By Kevin Wilson: Freedom Newspapers
There’s a guy running for president, and he’s facing all kinds of questions. One question spoke volumes, and it wasn’t about terrorism, taxes or gasoline.
Instead, it was about milk, and how much stores charge for a gallon. His answer was $1.50. I won’t name the candidate because I haven’t seen answers from other candidates, but I can say he’s out of touch and Americans might pay for that if he’s elected.
Maybe the guy running for president should be Ted Kulongoski. The Oregon governor, incensed about the low benefits offered from food stamps, decided to live that way for a week. He and wife Mary spent a week in April living off $42 in groceries, the average benefit the two would receive in food stamps.

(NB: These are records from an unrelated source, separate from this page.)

| Crystal | Space group | Theory | Average Bader volume of Cu [Å3] | Average Bader volume of Se [Å3] |
|---|---|---|---|---|
| Cu2Se | C2/m | r²SCAN+rVV10 | 12.1 | 24.6 |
Crystal	Space group	Case	Method	Remark	Result	observed
orthorhombic Co2Cu2Al (110) surface	Imm2	4.1 Å thin film	DFT (PBEsol)	-	net magnetic moment 0.6 μB per atom	-
2H-Ag (0001) surface	-	11.8 Å thin film	r2SCAN meta-GGA	-	mean distance to the nearest neighbour 2.888 Å; distance between the film's outermost nuclei 9.551 Å; shortest distance between two atoms 2.888 Å	-
TeSe2	P1	-	WC	doubtful: it includes the strain energy of another functional's geometry	energy of mixing from Te and Se in the P3121 structure -38.54 meV/atom	-
α-Li2O	-	-	rigid-ion Morse (force field)	-	volume 8 Å³ per atom	volume = 8.19 Å³/atom (diffraction)
Y3I2Cl	-	2D slab	DFT (PBEsol)	doubtful: the cell and its end members may not have kept one structure	energy of mixing from YCl and YI as such sheets -4.804 meV/atom	-
monoclinic AlBN2 (010) surface	Cm	4.1 Å thin film	DFT (PBEsol)	-	ionization potential 4.9 eV	-
Mg3HgZn2O6	P1	-	DFT-LDA	-	volume 12 Å³ per atom	-
rhombohedral CoCO3	R-3c	B_C defect, with 25% boron	DFT-LDA	not the ground state; doubtful: the moment doesn't fit the electron count, so bands are partly filled on this k-mesh	net spin moment of the cell 12.42 μB; largest spin moment on one atom 2.556 μB	-
tetragonal AlIn2Ga2P5	I-4m2	As_P defect (next to 4 In), substituted fraction x = 1/25	r2SCAN meta-GGA	doubtful: it includes the strain energy of another functional's geometry	substitution energy 0.1 eV	-
orthorhombic SbSBr	Pnma	As_S defect, substituted fraction x = 1/8	PBE+D3	doubtful: the moment doesn't fit the electron count, so bands are partly filled on this k-mesh	net spin moment of the cell 0.893 μB; largest spin moment on one atom 0.310 μB	-
monoclinic SrCaN (110) surface	P2/m	6.3 Å thin film	r2SCAN meta-GGA	-	density of states within about 0.2 eV of the Fermi level 0.373 states/eV per atom	-
monoclinic ZrTiO4 (100) surface	C2/m	12.1 Å thin film	revPBE	-	electron affinity 4.3 eV	-
α-quartz SiO2 (0001) surface	P3_121	9.1 Å thin film	MACE-MPA-0 (machine-learned potential)	-	surface energy 2.2 J/m²	SiO2 (quartz, P3121): mean surface energy = 0.78 J/m² (powder)
HgMg3S2Se2	P3m1	(11-20) surface, 10.4 Å film	r2SCAN meta-GGA	-	mean distance to the nearest neighbour 2.467 Å; distance between the film's outermost nuclei 8.799 Å; shortest distance between two atoms 2.345 Å	-
rhombohedral MgZnO2	R3m	neutral Li_i defect, +3% biaxial strain in the (0001) plane (cubic {111}), 28-atom supercell, referenced to the pure elements	AM05	doubtful: it includes the strain energy of another functional's geometry	formation energy -0.2 eV	-
rhombohedral MgZn2S3 (11-20) surface	R3m	7.7 Å thin film	DFT (PBEsol)	-	surface energy 0.5 J/m²	-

Media outlets picked up on Kulongoski’s effort, and members of Congress were challenged to follow suit. Four did — Rep. Jan Schakowsky, R-Ill.; Rep. Jim McGovern, D-Mass.; Rep. Jo Ann Emerson, R, Mo. And Rep. Tim Ryan, D-Ohio.

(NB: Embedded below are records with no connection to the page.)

Computed values

| crystal | symmetry | case | method | remark | result | experimental value |
|---|---|---|---|---|---|---|
| TiZrSnS6 | - | freestanding sheet | DFT-PBEsol | - | hole effective mass (harmonic mean over directions) 0.257 m0 | - |
| cubic barium titanium oxide | - | -0.75% biaxial strain in the (001) plane | optB88-vdW | - | hole effective mass (harmonic mean over directions) 1.128 m0; strain energy 1.510 meV/atom; average in-plane stress (σxx + σyy)/2 (tensile > 0) -2.515 GPa | - |
| SnPbTl2F6 | P4/mmm | - | DFT (LDA) | - | hole effective mass (harmonic mean over directions) 0.261 m0 | - |
| AlGa2InAs4 | P-4m2 | -1.2% uniaxial strain along [100] | DFT-PBEsol | - | hole effective mass (harmonic mean over directions) 0.073 m0; strain energy 1.089 meV/atom; uniaxial stress (tension positive) -1.217 GPa | - |
| TlInI2 | P4/mmm | - | DFT (LDA) | doubtful | hole effective mass (harmonic mean over directions) 0.232 m0 | - |
| Na3Cl2Br | P-6m2 | - | PW91 | - | hole effective mass (harmonic mean over directions) 1.148 m0; Voigt–Reuss–Hill shear modulus 8.99 GPa; Young's modulus (Voigt–Reuss–Hill average) 24.02 GPa; C11 39.18 GPa; C12 18.65 GPa | - |
| selenium | P3121 | - | DFT (LDA) | doubtful: the gap is so narrow that the bands may be inverted | hole effective mass (harmonic mean over directions) 0.141 m0 | hole mass 1.4 m_e (trigonal, density-of-states) |
| indium niobate | P-4m2 | at 2 GPa | DFT-PBEsol | - | hole effective mass (harmonic mean over directions) 1.514 m0 | - |
| PbZrBa2O6 | P4/mmm | - | DFT-PBE | doubtful | hole effective mass (harmonic mean over directions) 1.556 m0 | - |
| Li6AsPO8 | P23 | - | DFT (LDA) | - | hole effective mass (harmonic mean over directions) 1.880 m0 | - |
| SnTi2Pb3O9 | P4/mmm | - | DFT (r2SCAN) | doubtful | hole effective mass (harmonic mean over directions) 0.510 m0 | - |
| Bi3SbS3Te3 | R3m | -1% uniaxial strain along [1-100] | PBE+D3(BJ) | - | hole effective mass (harmonic mean over directions) 0.288 m0; strain energy 0.538 meV/atom; uniaxial stress (tension positive) -0.581 GPa | - |
| Ga3PAs2 | P3m1 | - | DFT-PBEsol | - | hole effective mass (harmonic mean over directions) 0.079 m0 | - |
| Sn2HfS6 | P-3m1 | -1% biaxial strain in the (0001) plane | DFT-PBEsol | - | hole effective mass (harmonic mean over directions) 0.361 m0 | - |
| B2NP | P-6m2 | - | GLLB-SC | - | hole effective mass (harmonic mean over directions) 0.118 m0 | - |
| Al2ZnP2I2 | C2 | -2% biaxial strain in the (001) plane | DFT-PBE | - | hole effective mass (harmonic mean over directions) 0.704 m0; strain energy 5.568 meV/atom; average in-plane stress (σxx + σyy)/2 (tensile > 0) -1.556 GPa | - |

In media reports and in blog entries on foodstampchallenge.typepad.com, the representatives spoke of the meals they made, the catered Washington meals they declined and the harsh realities of $21 a week when other luxuries are unavailable as well.
“If you are constrained to where you can walk or take public transportation, then you can only shop at the places in your neighborhood, and you are forced to pay whatever they charge,” Ryan wrote in his blog. “That is EXACTLY what I was doing. I had the option to head out to Costco or Shoppers and decided instead to replicate as close as possible the REAL experience of someone who can’t afford a car and is constrained by public transportation.”

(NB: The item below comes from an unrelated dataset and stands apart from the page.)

crystal; symmetry; method; shear modulus G [GPa]; modulus of elasticity in tension [GPa]
tetragonal SnHg₂Ag₃CsAs₄Se₁₂; P4̄2c; r2SCAN+rVV10; 10; 27
rhombohedral Bi₉Sn₄Cu₃Ni₁₀Zr₁₀; R3; r2SCAN; 58; 147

Ryan used his $21 to purchase peanut butter, strawberry jam, cornmeal, cottage cheese, pasta, tomato sauce, whole wheat bread, a can of coffee, and a clove of garlic. He said the bread didn’t make nearly as many sandwiches as he’d imagined, and fresh fruits and vegetables just weren’t an option. Also, he lost his peanut butter and jelly to an airport screener on Day 5 — he was running late for a flight and accidentally put them in his carry-on.
During their time, many dispelled convenient criticisms. They heard food stamp recipients need to get a job (many have jobs) and food stamps are intended as a supplement (budgets are stretched thin when food stamp benefits and wages haven’t changed in years, and the price of gasoline and other products has nearly doubled in that time).
All five talked about how relieved they were to return to normal eating habits, and many spoke of just how out of touch they were before they tried to live on $21 a week. Shakowsky quickly realized it would be hard to go without her Diet Pepsi and Starbucks coffee, for instance.
“Every day 35 million people in America struggle to put food on the table,” wrote Shakowsky. “I am not one of them, not even close. But just this small effort to put myself in their shoes has made even more real to me the immorality of such a fact in the richest country in the world.”
Shakowsky’s comments tell me Illinois citizens will be better off for her experience, as will Oregon, Massachusetts, Missouri and Ohio for their elected official’s experience. I applaud them for sacrificing to educate themselves about challenges they’re elected to take on.
I only wish I could say that for more than 1 percent of U.S. governors and congressional members.